Making politicians more accountable

MARK Nevill’s warning about the widespread, deep-rooted misuse of taxpayers’ money by politicians is most timely.

WA’s State MPs are in unofficial election mode with Premier Richard Court to call a poll early next year.

With early indications suggesting the Government and Opposition are fairly evenly poised, any allegation of politicians abusing their position, particularly by misusing taxpayers’ money, could have a profound affect on the result.

The media would ensure blanket coverage.

Mr Nevill, the former Labor member now an independent, was most perturbed by the misuse of electoral offices and facilities.

He said offices and facilities of Federal Members were used to help the campaigns of State members.

He also claimed branch stacking was not uncommon in WA.

He quite rightfully argues that the Electoral Commissioner or a political ombudsman should be given more power to investigate political parties.

Few would argue against making politicians more accountable.

This is particularly so when election campaigns and parties receive substantial funding from taxpayers – a point Mr Nevill believed many taxpayers would not be aware of.
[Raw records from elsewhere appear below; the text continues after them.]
DFT results

C10H9I3N2 (space group P-1) was studied in HSE06 hybrid DFT, where its calculated electronic band gap equals 2.1 eV.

First-principles data

Crystal, Symmetry, Case, Functional, Remark, Energy of formation [eV]
rock-salt BrRb, Fm-3m, "Li_i[0], 32-atom cell, Br-rich", DFT (r2SCAN), doubtful, 1.5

Calculated properties

Pt$_{2}$GeSi(010) surface in Pmc2$_{1}$, 6.0 Å film / PBEsol / work function 4.84 eV
CoWP(001) surface in Pnma, 6.7 Å film / PBEsol / work function 4.34 eV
Calculated properties

Pt3InO6 (Cmmm) was studied in r2SCAN, where its interband ε2 (0.5 eV) equals 1.6, its interband ε2 (0.75 eV) equals 0.45, its interband ε2 (1 eV) equals 0.88, its interband ε2 (1.25 eV) equals 1.0, its interband ε2 (1.5 eV) equals 1.9 and its interband ε2 (2 eV) equals 5.2. Within r²SCAN+rVV10, C14H19NO (P2_1) is found to have a field gradient Vzz (O) of -17.7 ×10²¹ V/m², a field gradient's asymmetry (O) of 0.31, a quadrupole coupling size (O) of 11.0 MHz, a highest NQR line (O) of 3.23 MHz, a field gradient Vzz (N) of -9.33 ×10²¹ V/m² and a field gradient's asymmetry (N) of 0.22. Within r²SCAN+U, MgVO2 (Fd-3m) is found to have a shear modulus of 118 GPa, a Young's modulus of 289 GPa, a Poisson ratio of 0.23, a density of 4.60 g/cm³, a hydrostatic bulk modulus of 176 GPa and a universal anisotropy index of 0.14. FeCo3P4 (Pm) was studied in r2SCAN, where its volume equals 11.2 Å³/atom. grumiplucite (Bi2HgS4) (C2/m) was studied in r²SCAN+rVV10, where its elastic constant (C44) equals 8.7 GPa, its elastic constant (C55) equals 10.1 GPa, its elastic constant (C66) equals 22.5 GPa, its elastic constant (C15) equals -4.7 GPa, its elastic constant (C25) equals 0.1 GPa and its elastic constant (C35) equals 4.3 GPa. Mn2VO4(OH) (Pnma) was studied in r²SCAN+U, where its electron mass (along c) equals 9.8 m_e, its electron mass (along b) equals 11 m_e and its electron mass (along a) equals 14 m_e. Within r2SCAN, SrPdSi2 (Cmcm) is found to have a permittivity at 633 nm (ε1) of -2.8 and a permittivity at 633 nm (ε2) of 9.7. Within r²SCAN+U+rVV10, KCoVCl6 (C2) is found to have a mean Bader basin volume (K) of 21.7 Å³, a mean Bader basin volume (Co) of 10.5 Å³, a mean Bader basin volume (V) of 9.3 Å³ and a mean Bader basin volume (Cl) of 30.6 Å³.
Computed values

HSE06 hybrid DFT gives In5AgLa (No. 123) a density of states within about 0.4 eV of the Fermi energy of 0.353 states/eV per atom, a VRH shear modulus G of 22.45 GPa, an E_Hill of 59.06 GPa, an elastic modulus C11 of 92.94 GPa, an elastic modulus C12 of 22.66 GPa and an elastic modulus C13 of 40.05 GPa.
vdW-DF-cx predicts that CoIrBaB2 (No. 119) has a density of states within about 0.4 eV of the Fermi energy of 0.383 states/eV per atom.
r2SCAN meta-GGA predicts that BiPbZnSb (No. 9) has a density of states within about 0.4 eV of the Fermi energy of 0.181 states/eV per atom and a frequency of the highest optical mode at Γ in the computed cell of 197.3 cm⁻¹.
GGA-PBEsol gives FeCoSn2Si2 (C2) a density of states within about 0.4 eV of the Fermi energy of 0.715 states/eV per atom, a VRH shear modulus G of 81.77 GPa, an E_Hill of 207.6 GPa, a frequency of the highest optical mode at Γ in the computed cell of 313.8 cm⁻¹, a Hill-averaged Poisson ratio of 0.269 and a speed of sound (longitudinal, polycrystalline) of 5.833 km/s.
Computed values

[DFT-LDA] cubic LiAgO (space group No. 216): lowest optical phonon at the zone centre (negative if imaginary) = 95.71 cm⁻¹
[HSE06 hybrid DFT] monoclinic ordered In2S2Te0.5Se0.5 (space group No. 12) (remark: without LO-TO splitting): top optical phonon = 315 cm-1
[SevenNet-0 (machine-learned potential)] tetragonal YSbSe (space group No. 139): energy of formation = -1.3 eV/atom
[r²SCAN+rVV10] rhombohedral Sn3S2SeTe3 (space group No. 146): elastic constant C33 = 26.69 GPa, elastic constant C44 = 7.80 GPa, Poisson's ratio (Hill average) = 0.302
[PET-OMat-S (machine-learned potential)] tetragonal LaScCu2 (space group No. 123): lowest optical phonon at the zone centre (negative if imaginary) = 72.32 cm⁻¹
[DFT (PBEsol)] Cu3AuSn2 (space group P-3m1): volume = 16 Å³/atom
[HISS] Zr3Mg (space group Pmmm) (remark: without LO-TO splitting): top optical phonon = 241 cm-1
[r2SCAN meta-GGA] SnSi3O8 (space group Cmmm), on the lattice of GeSi3O8: mean distance to the nearest neighbour = 1.767 Å, mean distance from the Sn site to its 6 nearest neighbours = 1.954 Å
[PET-OMat-S (machine-learned potential)] rhombohedral Ca2CuPt3 (space group No. 166): elastic Debye temperature = 268.4 K
[HSE06 hybrid DFT] monoclinic InAsS (space group No. 11), ε = +2.4% along [100], all other strain components zero: computed band gap = 0.0 eV
[SevenNet-0 (machine-learned potential)] trigonal Pt2Zn2Ge (space group No. 164): bulk modulus = 134 GPa
[MS2] Ti6Ga2O (space group Fm-3m): volume = 15 Å³/atom
[r²SCAN+SOC] tetragonal ZrGa2Al3 (space group No. 115): energy of formation = -0.3 eV/atom
[HSE06 hybrid DFT] tetragonal Ba3In2O6 (space group No. 139), +2% uniaxial strain parallel to [110]: computed smallest direct gap = 2.705 eV
[DFT-LDA] YScV2O8 (space group I-4m2) (remark: doubtful: it includes the strain energy of another functional's geometry): energy of mixing from YVO4 and ScVO4 in the I41/amd structure = 15.93 meV/atom
[HSE12] trigonal Ge2Sn4Se5Te (space group No. 156), -1% isotropic strain within the (11-20) plane: computed smallest direct gap = 0.524 eV
[MACE-MPA-0 (machine-learned potential)] cubic Cs2OsZnC6N6 (space group No. 225): lowest optical phonon at the zone centre (negative if imaginary) = 21.52 cm⁻¹
[DFT (PBEsol)] orthorhombic SrSnO3 (strontium stannate) (space group No. 63), -1.6% uniaxial strain parallel to [100]: static permittivity = 13; vs observed: unstrained SrSnO3 (Pnma): static permittivity 12 (ceramic)
[r²SCANh] tetragonal ordered GaP0.25As0.5Sb0.25 (space group No. 82): computed band gap = 1.3 eV
[r2SCAN meta-GGA] tetragonal AgAuIn4 (space group No. 123), constrained to the NiAuIn4 lattice: mean distance to the nearest neighbour = 2.756 Å, mean distance from the Ag site to its 8 nearest neighbours = 2.755 Å
[r2SCAN meta-GGA] orthorhombic Be2Cd3SSe4 (space group No. 44): static permittivity = 9
[rVV10] In2Sb2SeSTe4 (space group Cm): volume = 31 Å³/atom
[r2SCAN meta-GGA] SrCuTeF (space group P4/nmm), -1.2% uniaxial strain along [100]: static permittivity = 12
[r²SCAN+D3(BJ)] trigonal Be3Zn3S5Se (space group No. 156) (remark: doubtful: it includes the strain energy of another functional's geometry): energy of formation = -1.0 eV/atom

The $50,000 phone card bill of Federal Liberal frontbencher Peter Reith is the latest example of taxpayers’ money being wasted – no matter who was at fault.

It is time politicians were made more accountable and their punishment decided by someone else than their party leader.

WA Ministers Doug Shave and Kevin Prince are two examples of politicians considered lucky to have retained their positions, let alone their portfolios.

The election will determine if voters show as much leniency as the Premier.

However, it would seem right that there was a means between elections to make our elected leaders more accountable for their actions.